§ **DOCUMENT SECTION**:
[Start of Attachment]
Form 8-K

 

UNITED STATES

SECURITIES AND EXCHANGE COMMISSION

WASHINGTON, DC 20549

 


 

FORM 8-K

 

CURRENT REPORT

Pursuant to Section 13 or 15(d) of the Securities Exchange Act of 1934

 

Date of report (Date of earliest event reported): September 9, 2004

 


 

Microsoft Corporation

(Exact Name of Registrant as Specified in Its Charter)

 

Washington   0-14278   91-1144442

(State or Other Jurisdiction

of Incorporation)

  (Commission File Number)  

(IRS Employer

Identification No.)

 

One Microsoft Way, Redmond, Washington   98052-6399
(Address of Principal Executive Offices)   (Zip Code)

 

(425) 882-8080

(Registrant’s Telephone Number, Including Area Code)

 

N/A

(Former Name or Former Address, if Changed Since Last Report)

 

Check the appropriate box below if the Form 8-K filing is intended to simultaneously satisfy the filing obligation of the registrant under any of the following provisions (see General Instruction A.2. below):

 

¨ Written communications pursuant to Rule 425 under the Securities Act (17 CFR 230.425)

 

¨ Soliciting material pursuant to Rule 14a-12 under the Exchange Act (17 CFR 240.14a-12)

 

¨ Pre-commencement communications pursuant to Rule 14d-2(b) under the Exchange Act (17 CFR 240.14d-2(b))

 

¨ Pre-commencement communications pursuant to Rule 13e-4(c) under the Exchange Act (17 CFR 240.13e-4(c))

 



Item 7.01. Regulation FD Disclosure.

 

Attached as an exhibit to this report are Microsoft Corporation’s consolidated balance sheets as of June 30, 2003 and 2004, and the related consolidated statements of income, cash flows, and stockholders’ equity for the twelve months ended June 30, 2002, 2003 and 2004 formatted in XBRL (Extensible Business Reporting Language). These documents are presented for illustration purposes only. These are not the official publicly filed financial statements of Microsoft Corporation. No representation is made that the information presented is accurate or complete and they are not to be used for investment purposes.
[End of Attachment]
§ **YOUR OBJECTIVE**:
According to the Form 8-K report above, in what format are the attached financial statements of Microsoft Corporation presented?

§ **ENTRIES SHOWN**:
[Start of Attachment]
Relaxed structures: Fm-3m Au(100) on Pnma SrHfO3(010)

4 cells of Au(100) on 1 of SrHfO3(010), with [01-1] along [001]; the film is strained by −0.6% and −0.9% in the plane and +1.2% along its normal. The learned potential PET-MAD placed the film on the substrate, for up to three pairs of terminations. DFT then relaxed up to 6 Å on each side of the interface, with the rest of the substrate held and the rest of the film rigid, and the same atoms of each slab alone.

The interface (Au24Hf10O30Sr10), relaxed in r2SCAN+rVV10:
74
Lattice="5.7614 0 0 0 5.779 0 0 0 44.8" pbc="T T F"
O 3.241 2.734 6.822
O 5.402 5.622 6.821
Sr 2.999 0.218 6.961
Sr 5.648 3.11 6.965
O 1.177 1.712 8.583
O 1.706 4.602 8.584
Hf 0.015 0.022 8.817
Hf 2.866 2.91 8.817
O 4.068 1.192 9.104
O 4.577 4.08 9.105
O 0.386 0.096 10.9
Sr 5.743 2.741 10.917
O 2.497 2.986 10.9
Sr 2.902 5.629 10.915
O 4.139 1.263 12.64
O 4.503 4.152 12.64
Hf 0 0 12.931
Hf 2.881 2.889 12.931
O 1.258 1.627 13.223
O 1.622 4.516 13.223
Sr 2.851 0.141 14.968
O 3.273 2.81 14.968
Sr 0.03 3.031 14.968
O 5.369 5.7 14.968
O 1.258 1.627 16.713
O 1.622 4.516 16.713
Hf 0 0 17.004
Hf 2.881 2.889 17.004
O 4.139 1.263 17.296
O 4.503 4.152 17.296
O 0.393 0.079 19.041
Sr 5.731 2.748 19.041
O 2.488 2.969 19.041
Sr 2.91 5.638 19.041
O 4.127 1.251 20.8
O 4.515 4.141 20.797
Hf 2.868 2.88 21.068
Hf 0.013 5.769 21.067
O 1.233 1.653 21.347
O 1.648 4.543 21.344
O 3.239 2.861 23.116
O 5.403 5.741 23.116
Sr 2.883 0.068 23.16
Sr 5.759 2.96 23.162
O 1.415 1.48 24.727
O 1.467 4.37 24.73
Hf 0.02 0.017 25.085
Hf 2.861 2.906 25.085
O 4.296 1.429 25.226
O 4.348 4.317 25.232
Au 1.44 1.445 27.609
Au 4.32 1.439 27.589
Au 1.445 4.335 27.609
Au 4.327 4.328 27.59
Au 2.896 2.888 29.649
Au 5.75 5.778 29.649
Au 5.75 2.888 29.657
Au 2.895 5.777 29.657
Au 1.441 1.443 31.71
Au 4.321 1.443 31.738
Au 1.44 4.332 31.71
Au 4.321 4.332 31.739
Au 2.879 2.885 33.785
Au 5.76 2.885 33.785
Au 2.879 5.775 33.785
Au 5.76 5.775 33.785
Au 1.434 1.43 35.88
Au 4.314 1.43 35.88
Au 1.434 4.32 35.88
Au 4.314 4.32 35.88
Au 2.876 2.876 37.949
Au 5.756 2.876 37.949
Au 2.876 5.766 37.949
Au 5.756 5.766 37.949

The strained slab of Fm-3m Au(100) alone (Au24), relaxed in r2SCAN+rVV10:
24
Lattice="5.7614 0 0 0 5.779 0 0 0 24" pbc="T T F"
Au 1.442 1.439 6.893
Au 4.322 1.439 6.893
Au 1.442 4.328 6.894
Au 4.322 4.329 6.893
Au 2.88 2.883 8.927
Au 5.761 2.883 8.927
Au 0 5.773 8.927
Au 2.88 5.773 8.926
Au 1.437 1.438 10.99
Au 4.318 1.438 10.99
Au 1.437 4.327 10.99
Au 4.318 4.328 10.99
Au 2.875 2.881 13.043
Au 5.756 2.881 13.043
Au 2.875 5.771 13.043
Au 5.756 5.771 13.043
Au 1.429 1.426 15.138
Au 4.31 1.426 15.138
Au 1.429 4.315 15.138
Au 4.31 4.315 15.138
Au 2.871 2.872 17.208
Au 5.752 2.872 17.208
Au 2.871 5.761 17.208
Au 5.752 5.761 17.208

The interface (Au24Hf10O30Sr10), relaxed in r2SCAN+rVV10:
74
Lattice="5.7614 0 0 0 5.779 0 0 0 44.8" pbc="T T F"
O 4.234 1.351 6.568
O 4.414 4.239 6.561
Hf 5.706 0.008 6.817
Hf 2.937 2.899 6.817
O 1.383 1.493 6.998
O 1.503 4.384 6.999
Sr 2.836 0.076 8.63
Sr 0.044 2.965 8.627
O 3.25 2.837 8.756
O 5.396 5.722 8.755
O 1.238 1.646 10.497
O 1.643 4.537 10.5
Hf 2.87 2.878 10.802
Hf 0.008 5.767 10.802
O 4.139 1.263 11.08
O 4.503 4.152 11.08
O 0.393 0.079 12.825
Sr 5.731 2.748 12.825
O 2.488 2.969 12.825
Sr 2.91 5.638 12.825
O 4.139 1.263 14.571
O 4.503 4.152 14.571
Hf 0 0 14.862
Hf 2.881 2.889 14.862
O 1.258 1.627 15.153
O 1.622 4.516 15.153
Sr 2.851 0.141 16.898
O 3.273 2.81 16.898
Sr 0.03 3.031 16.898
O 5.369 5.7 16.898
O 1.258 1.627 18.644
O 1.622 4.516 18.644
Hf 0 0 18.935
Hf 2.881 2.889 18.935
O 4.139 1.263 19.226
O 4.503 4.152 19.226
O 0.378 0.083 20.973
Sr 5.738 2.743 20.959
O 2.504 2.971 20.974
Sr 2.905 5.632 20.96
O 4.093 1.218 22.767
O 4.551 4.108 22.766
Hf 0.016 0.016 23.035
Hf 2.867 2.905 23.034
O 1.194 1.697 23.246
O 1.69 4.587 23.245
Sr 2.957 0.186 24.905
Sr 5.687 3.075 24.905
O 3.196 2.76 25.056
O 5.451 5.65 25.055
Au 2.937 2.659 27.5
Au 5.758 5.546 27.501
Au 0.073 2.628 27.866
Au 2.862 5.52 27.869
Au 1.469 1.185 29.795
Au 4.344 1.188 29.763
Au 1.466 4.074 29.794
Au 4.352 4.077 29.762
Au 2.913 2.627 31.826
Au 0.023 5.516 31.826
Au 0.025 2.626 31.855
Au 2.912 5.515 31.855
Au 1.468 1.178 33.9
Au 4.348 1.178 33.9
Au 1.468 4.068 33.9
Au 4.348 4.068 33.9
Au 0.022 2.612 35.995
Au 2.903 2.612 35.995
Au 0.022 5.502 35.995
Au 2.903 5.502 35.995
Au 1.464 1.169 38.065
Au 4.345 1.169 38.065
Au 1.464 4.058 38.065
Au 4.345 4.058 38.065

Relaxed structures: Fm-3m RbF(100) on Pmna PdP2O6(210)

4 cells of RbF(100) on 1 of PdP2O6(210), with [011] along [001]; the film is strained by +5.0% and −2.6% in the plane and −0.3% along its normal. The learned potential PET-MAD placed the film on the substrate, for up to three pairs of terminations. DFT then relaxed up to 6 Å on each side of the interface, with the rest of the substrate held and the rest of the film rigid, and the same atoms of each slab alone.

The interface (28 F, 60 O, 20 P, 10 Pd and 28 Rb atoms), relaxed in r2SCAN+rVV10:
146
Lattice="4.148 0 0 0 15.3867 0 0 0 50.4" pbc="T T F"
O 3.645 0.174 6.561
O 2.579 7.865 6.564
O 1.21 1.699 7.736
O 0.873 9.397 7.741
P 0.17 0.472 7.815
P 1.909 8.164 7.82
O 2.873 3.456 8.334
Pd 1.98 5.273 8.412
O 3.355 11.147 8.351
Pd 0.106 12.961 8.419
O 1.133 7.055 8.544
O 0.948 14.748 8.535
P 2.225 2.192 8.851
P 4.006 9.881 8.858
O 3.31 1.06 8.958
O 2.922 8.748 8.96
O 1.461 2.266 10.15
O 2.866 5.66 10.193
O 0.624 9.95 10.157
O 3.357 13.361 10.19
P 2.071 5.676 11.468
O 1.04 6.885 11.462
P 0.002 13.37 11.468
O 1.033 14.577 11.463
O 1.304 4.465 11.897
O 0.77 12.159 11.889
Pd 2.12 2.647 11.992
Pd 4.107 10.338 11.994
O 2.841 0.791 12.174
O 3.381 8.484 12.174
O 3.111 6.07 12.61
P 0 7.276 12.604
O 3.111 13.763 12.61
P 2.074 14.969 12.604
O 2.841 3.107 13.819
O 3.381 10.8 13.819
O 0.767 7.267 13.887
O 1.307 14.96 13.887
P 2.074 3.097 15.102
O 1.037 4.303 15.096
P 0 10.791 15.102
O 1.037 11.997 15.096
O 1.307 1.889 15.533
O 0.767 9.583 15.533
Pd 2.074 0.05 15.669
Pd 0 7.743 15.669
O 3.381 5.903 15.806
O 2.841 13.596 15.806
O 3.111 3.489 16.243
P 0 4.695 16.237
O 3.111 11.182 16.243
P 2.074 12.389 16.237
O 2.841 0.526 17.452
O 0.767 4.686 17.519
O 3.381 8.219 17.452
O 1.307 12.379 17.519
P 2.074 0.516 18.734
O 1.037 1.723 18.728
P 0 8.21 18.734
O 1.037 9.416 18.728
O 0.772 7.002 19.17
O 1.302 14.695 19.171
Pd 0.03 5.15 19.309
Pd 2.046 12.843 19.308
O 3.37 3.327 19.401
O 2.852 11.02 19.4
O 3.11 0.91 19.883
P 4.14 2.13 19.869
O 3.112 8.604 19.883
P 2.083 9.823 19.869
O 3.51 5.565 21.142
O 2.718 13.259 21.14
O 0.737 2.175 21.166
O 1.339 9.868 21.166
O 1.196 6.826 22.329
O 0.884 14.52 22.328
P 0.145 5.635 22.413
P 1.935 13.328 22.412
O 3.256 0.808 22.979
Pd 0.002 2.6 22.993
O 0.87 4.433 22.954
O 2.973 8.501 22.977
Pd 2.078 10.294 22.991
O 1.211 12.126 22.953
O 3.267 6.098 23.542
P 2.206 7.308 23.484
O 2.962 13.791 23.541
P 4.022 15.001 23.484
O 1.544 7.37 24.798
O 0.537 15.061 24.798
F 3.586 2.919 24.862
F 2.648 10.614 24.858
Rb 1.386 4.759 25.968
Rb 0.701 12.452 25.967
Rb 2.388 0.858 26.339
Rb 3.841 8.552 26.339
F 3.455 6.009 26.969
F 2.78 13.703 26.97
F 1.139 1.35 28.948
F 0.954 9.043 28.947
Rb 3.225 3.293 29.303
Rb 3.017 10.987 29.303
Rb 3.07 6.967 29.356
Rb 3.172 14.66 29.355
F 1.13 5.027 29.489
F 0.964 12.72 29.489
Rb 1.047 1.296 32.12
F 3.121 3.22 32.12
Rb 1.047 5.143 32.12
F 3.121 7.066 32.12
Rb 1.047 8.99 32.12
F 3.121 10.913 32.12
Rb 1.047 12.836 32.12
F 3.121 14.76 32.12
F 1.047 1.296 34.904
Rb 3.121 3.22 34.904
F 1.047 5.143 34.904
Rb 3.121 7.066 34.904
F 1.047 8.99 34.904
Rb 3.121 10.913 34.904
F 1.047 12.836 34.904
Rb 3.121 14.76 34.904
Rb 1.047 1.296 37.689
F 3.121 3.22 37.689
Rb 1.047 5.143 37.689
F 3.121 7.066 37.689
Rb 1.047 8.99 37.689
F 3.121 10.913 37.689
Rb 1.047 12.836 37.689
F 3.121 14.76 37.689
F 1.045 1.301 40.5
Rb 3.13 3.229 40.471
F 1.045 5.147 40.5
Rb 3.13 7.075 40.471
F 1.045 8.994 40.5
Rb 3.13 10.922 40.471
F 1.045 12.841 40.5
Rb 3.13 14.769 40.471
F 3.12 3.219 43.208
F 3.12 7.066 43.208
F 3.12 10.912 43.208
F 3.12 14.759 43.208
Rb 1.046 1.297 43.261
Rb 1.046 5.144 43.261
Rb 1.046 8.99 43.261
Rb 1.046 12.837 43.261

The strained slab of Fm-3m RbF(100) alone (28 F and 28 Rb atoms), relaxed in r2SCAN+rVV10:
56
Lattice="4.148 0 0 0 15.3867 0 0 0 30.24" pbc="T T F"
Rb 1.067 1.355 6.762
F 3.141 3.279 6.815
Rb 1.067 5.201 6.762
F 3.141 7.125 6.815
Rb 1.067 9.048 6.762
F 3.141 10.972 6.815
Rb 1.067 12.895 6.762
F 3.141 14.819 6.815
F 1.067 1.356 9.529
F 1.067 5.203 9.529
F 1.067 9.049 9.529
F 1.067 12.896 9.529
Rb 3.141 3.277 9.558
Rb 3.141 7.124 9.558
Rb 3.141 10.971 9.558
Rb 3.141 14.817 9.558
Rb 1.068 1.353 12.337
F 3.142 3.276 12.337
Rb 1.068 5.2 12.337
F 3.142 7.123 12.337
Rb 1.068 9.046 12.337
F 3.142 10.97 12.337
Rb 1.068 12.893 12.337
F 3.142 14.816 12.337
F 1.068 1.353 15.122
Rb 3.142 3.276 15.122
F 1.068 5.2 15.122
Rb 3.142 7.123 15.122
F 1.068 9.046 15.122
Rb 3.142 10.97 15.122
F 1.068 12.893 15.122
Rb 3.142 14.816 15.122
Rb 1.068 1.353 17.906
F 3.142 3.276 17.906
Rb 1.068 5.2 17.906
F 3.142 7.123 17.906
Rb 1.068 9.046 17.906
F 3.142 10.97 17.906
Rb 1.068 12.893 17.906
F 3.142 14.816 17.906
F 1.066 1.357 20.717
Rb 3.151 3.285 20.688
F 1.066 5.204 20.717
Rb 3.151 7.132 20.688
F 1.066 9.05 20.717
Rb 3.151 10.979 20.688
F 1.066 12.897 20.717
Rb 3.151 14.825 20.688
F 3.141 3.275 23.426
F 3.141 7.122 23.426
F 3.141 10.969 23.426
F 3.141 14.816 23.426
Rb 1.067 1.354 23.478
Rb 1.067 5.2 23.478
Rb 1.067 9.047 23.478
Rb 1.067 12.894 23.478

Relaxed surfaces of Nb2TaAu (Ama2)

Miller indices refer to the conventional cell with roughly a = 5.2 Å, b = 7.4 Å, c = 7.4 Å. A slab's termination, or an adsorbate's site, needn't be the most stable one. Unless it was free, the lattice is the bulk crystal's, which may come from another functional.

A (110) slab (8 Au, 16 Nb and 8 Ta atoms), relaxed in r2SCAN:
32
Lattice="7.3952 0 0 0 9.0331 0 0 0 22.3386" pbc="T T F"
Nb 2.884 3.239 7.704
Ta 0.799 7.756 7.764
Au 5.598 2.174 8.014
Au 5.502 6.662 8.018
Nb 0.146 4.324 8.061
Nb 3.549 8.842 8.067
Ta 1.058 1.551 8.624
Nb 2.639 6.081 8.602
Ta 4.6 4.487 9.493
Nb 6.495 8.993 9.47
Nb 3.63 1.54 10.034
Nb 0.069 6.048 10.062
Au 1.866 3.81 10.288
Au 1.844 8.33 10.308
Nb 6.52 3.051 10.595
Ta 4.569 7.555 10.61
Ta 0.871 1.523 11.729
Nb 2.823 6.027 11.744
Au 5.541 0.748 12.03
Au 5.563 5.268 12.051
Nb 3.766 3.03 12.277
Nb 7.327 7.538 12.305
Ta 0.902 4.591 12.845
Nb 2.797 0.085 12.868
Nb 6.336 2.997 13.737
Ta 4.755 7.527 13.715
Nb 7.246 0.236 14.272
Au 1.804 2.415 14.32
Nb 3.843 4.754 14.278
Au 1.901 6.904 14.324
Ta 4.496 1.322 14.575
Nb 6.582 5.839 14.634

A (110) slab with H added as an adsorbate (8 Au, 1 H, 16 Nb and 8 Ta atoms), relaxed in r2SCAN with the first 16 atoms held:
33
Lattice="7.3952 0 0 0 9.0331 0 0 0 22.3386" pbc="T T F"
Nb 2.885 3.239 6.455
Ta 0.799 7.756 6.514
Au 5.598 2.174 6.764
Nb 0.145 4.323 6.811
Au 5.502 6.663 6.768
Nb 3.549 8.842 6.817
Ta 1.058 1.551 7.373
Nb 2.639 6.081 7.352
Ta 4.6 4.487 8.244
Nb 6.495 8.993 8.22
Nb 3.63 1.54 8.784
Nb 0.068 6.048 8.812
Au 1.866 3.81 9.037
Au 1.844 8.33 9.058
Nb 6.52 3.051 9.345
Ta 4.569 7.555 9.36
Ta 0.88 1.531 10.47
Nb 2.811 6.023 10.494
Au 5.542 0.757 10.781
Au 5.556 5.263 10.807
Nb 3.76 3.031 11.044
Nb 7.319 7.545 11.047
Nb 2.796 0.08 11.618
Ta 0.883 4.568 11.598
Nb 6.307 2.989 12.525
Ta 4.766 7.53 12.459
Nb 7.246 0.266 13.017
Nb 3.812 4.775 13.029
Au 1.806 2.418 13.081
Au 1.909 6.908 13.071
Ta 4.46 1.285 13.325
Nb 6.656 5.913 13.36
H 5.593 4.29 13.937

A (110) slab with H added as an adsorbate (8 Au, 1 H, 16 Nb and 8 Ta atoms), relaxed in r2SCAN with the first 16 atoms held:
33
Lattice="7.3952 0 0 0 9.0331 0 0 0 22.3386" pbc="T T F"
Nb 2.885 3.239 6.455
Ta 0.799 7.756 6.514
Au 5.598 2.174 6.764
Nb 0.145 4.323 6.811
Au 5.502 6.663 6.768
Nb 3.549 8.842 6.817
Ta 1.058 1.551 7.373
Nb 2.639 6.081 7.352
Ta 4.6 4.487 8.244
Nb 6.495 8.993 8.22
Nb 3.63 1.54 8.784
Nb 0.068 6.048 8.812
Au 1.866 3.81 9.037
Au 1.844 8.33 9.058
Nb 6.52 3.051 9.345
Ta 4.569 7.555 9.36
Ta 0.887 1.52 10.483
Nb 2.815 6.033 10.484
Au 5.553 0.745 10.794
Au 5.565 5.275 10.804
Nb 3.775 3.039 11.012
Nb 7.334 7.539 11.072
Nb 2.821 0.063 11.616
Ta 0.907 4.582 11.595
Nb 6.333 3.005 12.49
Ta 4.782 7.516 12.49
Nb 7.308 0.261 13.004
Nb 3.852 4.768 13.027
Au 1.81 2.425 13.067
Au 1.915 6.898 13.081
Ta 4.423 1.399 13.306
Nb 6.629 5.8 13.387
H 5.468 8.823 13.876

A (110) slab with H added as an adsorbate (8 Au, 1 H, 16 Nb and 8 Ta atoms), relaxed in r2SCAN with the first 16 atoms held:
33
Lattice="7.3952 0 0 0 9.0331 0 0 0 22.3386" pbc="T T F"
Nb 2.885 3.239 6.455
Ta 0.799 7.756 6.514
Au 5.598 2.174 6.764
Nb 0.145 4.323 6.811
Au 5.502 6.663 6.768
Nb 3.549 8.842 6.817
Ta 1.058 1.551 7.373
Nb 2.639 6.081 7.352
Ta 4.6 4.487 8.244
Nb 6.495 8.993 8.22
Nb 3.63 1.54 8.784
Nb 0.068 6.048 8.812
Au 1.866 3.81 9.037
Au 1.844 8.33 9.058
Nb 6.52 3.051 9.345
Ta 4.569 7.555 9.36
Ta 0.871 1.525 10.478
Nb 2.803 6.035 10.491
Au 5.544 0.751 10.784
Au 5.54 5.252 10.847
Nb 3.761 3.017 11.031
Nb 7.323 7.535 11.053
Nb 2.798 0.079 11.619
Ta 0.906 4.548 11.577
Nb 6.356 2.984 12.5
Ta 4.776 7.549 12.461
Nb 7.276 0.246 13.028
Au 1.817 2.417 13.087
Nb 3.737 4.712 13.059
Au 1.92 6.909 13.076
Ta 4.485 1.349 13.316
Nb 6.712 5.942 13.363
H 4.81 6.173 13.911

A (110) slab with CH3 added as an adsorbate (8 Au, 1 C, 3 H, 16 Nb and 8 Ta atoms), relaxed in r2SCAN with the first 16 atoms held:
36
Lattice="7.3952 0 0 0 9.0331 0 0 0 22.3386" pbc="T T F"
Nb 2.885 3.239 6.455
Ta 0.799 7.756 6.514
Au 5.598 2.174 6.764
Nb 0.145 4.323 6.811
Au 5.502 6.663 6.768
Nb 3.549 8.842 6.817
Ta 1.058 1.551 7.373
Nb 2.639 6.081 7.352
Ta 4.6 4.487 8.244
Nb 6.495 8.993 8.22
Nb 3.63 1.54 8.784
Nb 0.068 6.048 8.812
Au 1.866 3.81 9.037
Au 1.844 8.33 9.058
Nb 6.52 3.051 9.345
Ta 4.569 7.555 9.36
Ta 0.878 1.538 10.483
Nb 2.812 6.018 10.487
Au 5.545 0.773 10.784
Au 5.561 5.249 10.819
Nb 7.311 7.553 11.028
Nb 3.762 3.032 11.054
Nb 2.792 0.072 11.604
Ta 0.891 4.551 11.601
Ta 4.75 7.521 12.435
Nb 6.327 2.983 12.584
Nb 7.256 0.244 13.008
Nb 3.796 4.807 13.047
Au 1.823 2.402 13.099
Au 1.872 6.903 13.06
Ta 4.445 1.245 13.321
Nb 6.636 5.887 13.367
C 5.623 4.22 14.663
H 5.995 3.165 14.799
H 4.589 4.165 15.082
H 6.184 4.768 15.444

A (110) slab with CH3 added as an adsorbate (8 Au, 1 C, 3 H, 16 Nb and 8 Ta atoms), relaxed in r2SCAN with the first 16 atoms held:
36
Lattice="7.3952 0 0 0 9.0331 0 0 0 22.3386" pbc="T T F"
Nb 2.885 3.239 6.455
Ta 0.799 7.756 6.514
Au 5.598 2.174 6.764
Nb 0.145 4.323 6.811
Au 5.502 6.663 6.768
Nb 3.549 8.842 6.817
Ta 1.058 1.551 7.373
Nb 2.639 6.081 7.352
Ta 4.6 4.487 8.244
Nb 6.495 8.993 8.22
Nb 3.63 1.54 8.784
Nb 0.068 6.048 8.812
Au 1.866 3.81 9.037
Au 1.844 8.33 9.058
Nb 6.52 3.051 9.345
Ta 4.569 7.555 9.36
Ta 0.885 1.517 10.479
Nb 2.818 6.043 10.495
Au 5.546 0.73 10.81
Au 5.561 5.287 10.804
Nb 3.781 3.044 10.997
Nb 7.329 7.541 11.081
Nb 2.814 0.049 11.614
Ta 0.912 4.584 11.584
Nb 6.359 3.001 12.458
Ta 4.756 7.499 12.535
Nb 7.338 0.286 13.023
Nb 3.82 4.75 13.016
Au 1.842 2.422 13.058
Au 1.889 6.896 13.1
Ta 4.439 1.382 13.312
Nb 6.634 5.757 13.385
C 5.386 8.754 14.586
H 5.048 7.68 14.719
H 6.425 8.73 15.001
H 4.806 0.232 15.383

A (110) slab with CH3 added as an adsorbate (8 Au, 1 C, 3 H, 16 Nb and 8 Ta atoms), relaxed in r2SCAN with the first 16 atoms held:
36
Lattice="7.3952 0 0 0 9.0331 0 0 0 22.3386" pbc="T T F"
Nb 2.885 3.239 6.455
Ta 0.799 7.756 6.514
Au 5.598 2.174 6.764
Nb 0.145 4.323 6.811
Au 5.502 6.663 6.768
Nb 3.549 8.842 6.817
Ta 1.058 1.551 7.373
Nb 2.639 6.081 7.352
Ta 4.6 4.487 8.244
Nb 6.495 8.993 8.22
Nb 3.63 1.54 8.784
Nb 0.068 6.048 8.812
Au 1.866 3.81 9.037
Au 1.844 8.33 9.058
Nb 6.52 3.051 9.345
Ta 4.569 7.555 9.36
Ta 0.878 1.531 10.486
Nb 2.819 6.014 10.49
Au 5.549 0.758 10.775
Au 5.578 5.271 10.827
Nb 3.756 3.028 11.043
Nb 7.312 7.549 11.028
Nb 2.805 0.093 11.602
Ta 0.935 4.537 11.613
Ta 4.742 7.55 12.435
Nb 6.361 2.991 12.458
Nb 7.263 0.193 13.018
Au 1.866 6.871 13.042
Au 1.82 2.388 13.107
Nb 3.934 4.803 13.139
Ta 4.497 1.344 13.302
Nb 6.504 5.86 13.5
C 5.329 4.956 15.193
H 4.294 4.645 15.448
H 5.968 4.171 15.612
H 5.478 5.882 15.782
[End of Attachment]
§ **ANSWER TO THIS EXERCISE**:
XBRL (Extensible Business Reporting Language)